Microsoft Authenticator, Okta, and Duo all support number matching. If you’re not using it, enabling it should be the first step you take this week.

2.) Limit push notification attempts

Most modern identity platforms provide safeguards against excessive authentication requests. Set limits on how many push notifications can be sent within a specific time window, and establish rules that lock or flag accounts after a defined number of failed attempts. These controls can significantly reduce the effectiveness of MFA fatigue attacks.

Automated attacks depend on volume. Removing the volume removes the attack’s primary lever.

3.) Move high-risk accounts to phishing-resistant MFA

For accounts with admin access, access to financial systems, or access to sensitive client data, push-based MFA should not be the default. 

FIDO2 security keys, such as a YubiKey, generate a cryptographic response tied to the exact domain being accessed. Even if an employee is social-engineered into “approving” something, the key won’t authenticate to a domain it wasn’t enrolled in. 

Our endpoint and identity security services cover phishing-resistant MFA rollout for exactly these scenarios.

4.) Train employees before an attack, not after

Employees who understand what prompt bombing looks like are far harder to manipulate. 

They need to know two things: 

  1. They should never approve an MFA request they didn’t personally initiate
  2. An unexpected flood of prompts is a signal that credentials have been compromised. 

They should deny the requests, lock the account if possible, and report it immediately.

Security awareness training that covers MFA specifically, not just phishing in general, is one of the highest-return investments available. One employee who knows what to do when the prompts start arriving can prevent the breach entirely.

Ready to Close the MFA Gap?

Push-based MFA is still far better than no MFA at all. But it’s no longer sufficient on its own for accounts that carry real risk.

If you’d like help reviewing your current MFA configuration, identifying which accounts need stronger controls, and rolling out phishing-resistant authentication where it matters most, we can build you a practical plan.

Reach out to Cloudavize at (469) 250-1667, email info@cloudavize.com, or contact us online to start the conversation.

Article FAQs

What is an MFA fatigue attack?

An MFA fatigue attack, also called prompt bombing, is a social engineering tactic where an attacker who already has a user’s password repeatedly sends push notification approval requests to their device, hoping the user will eventually tap approve out of confusion or frustration.
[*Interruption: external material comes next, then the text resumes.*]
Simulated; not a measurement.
{"formula": "Ru2Rh4Pt3", "space_group": "C2/m", "property": "relaxed structure and formation energy", "method": {"name": "r²SCAN", "program": "dft", "known_error": "On alloys and other crystals with few anions or none in our tests, it missed measured formation enthalpies by 0.05 eV per atom and volumes by 1.5% on average. Its competing phases and elements may have used any of our builds. Put on one zero, their energies agreed within 0.13 meV per atom in nine of ten, but about one magnetic run in fifty ended in another state."}, "notes": ["A learned potential took the relaxation's first steps, and DFT finished it. No distortion of lower symmetry was looked for, except any that an order of spins or orbitals brings, so the crystal may be unstable against one.", "The values with spin–orbit coupling rest on a further run, with no atom moved. All the others leave it out.", "The hull is built from a list of measured and predicted phases of these elements, in the same method. Most of those were relaxed by a learned potential and then loosely by DFT, which in a few left the potential's cell as it was.", "In our tests the cohesive energies of 22 transition metals missed by 0.4 eV per atom on average, and a compound carries its elements' errors in proportion.", "The states at the Fermi level are averaged over about 0.1 eV.", "A label such as Rh1 counts that element's sites, in the structure's order.", "The formation energy is relative to hcp Ru, fcc Rh and fcc Pt.", "Our list of phases has no other structure of this formula, so none was compared."], "structure": {"cell": {"a": 11.558, "b": 3.823, "c": 6.096, "beta": 108.51}, "sites": [["Ru", "4i", 0.3264, 0, 0.0005], ["Rh", "4i", 0.2199, 0, 0.3252], ["Rh", "4i", 0.4434, 0, 0.6747], ["Pt", "2a", 0, 0, 0], ["Pt", "4i", 0.1133, 0, 0.6675]], "relaxed_in": "r²SCAN", "before_relaxation": {"source": "a calculated one from the Alexandria database", "space_group": "C2/m", "cell": {"a": 11.659, "b": 3.864, "c": 6.15, "beta": 108.52}, "sites": [["Ru", "4i", 0.3271, 0, 0.0007], ["Rh", "4i", 0.2204, 0, 0.3259], ["Rh", "4i", 0.4437, 0, 0.6743], ["Pt", "2a", 0, 0, 0], ["Pt", "4i", 0.1131, 0, 0.6678]]}}, "values": {"formation_energy_eV_per_atom": -0.027, "energy_above_hull_meV_per_atom": 14, "cohesive_energy_eV_per_atom": 5.74, "band_gap_eV": 0.0, "states_at_fermi_level_per_eV_per_atom": 0.99, "unenhanced_sommerfeld_coefficient_mJ_per_K2_per_mol_of_atoms": 2.34, "density_g_per_cm3": 15.59, "volume_Å3_per_atom": 14.19, "magnetic_order": "none", "formation_energy_with_spin_orbit_eV_per_atom": -0.029, "band_gap_with_spin_orbit_eV": 0.0, "states_at_fermi_level_with_spin_orbit_per_eV_per_atom": 1.01, "dimensions_of_bonding": 3, "is_polar": false, "nearest_neighbours_Å": {"Ru–Ru": 2.6, "Ru–Rh": 2.64, "Ru–Pt": 2.65, "Rh–Pt": 2.68}, "neighbours": {"Ru": "2 Ru at 2.60 Å, 5 Rh at 2.64 to 2.77 Å and 5 Pt (1 at 2.65, 2 at 2.71 and 2 at 2.77 Å) [cuboctahedron]", "Rh1": "3 Ru (1 at 2.64 and 2 at 2.68 Å), 4 Pt (1 at 2.68, 2 at 2.71 and 1 at 2.74 Å) and 5 Rh (2 at 2.69 and 3 at 2.78 Å) [cuboctahedron]", "Rh2": "6 Pt (2 at 2.68 and 4 at 2.75 Å), 4 Rh (2 at 2.69, 1 at 2.78 and 1 at 2.83 Å) and 2 Ru at 2.74 and 2.77 Å [cuboctahedron]", "Pt1": "6 Rh at 2.68 Å, 2 Pt at 2.74 Å and 4 Ru at 2.77 Å [cuboctahedron]", "Pt2": "3 Ru (1 at 2.65 and 2 at 2.71 Å), 7 Rh (2 at 2.71, 1 at 2.74 and 4 at 2.75 Å) and 2 Pt at 2.74 and 2.76 Å [cuboctahedron]"}, "lowest_mixture_of_other_formulas": [{"formula": "Ru3Rh5Pt4", "space_group": "Pmm2", "share_of_atoms": 0.889, "formation_energy_eV_per_atom": -0.043, "structure_is_from": "our own calculations"}, {"formula": "Rh3Pt", "space_group": "I4/mmm", "share_of_atoms": 0.074, "formation_energy_eV_per_atom": -0.023, "structure_is_from": "the Materials Project"}, {"formula": "RhPt", "space_group": "I4_1/amd", "share_of_atoms": 0.037, "formation_energy_eV_per_atom": -0.029, "structure_is_from": "Alexandria"}], "energy_above_that_mixture_meV_per_atom": 14}, "notes_on_the_results": {"notes": ["No lower state came from starting with parallel or opposed spins."]}, "run_times": {"relaxation_and_ground_state": ["The learned potential PET-MAD, first guess at the structure, which DFT may not use (9 atoms): 18 s on 4 vCPUs (AMD EPYC).", "r²SCAN single point, 4 runs (9 atoms): from 10 s (270 k-points, light settings) to 13 s (288 k-points, light settings) on 4 vCPUs (AMD EPYC), summing to 47 s.", "r²SCAN single point, 18 runs: from 6 s (9 atoms, 270 k-points, spin-polarised, light settings) to 32 s (18 atoms, 144 k-points, spin-polarised, light settings) on 16 vCPUs (AMD EPYC), summing to 3.8 min.", "r²SCAN relaxation (9 atoms, 288 k-points, 5 steps): 11 s on 16 vCPUs (AMD EPYC).", "r²SCAN single point with band energies (9 atoms, 360 k-points, bands at 465 k-points): 17 s on 16 vCPUs (AMD EPYC).", "r²SCAN single point with density of states (9 atoms, 240 k-points, 1,920-point k-mesh for the density of states): 12 s on 16 vCPUs (AMD EPYC).", "r²SCAN+SOC single point with density of states (9 atoms, 240 k-points, 1,920-point k-mesh for the density of states): 50 s on 16 vCPUs (AMD EPYC).", "Together these used 90 vCPU-minutes."]}}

It bypasses multi-factor authentication without any technical hacking.

What is number matching and how does it help?

Number matching requires the user to enter a number displayed on the sign-in screen into their authenticator app before approval is granted. This means an employee can’t approve a rogue request without physically seeing what number appears on the login screen.

What is phishing-resistant MFA?

Phishing-resistant MFA uses cryptographic methods, such as FIDO2 security keys or passkeys, which bind authentication to the actual domain being accessed. Even if a user is manipulated into approving something, the key won’t authenticate to a domain it wasn’t registered for.

What should an employee do if they receive unexpected MFA prompts?

Deny the request immediately. Do not approve any MFA prompt you did not initiate yourself. Report the unexpected prompts to your IT team right away, as they are a strong indicator that your password has been compromised. Your IT team should lock the account and change the credentials before the attacker tries a different approach.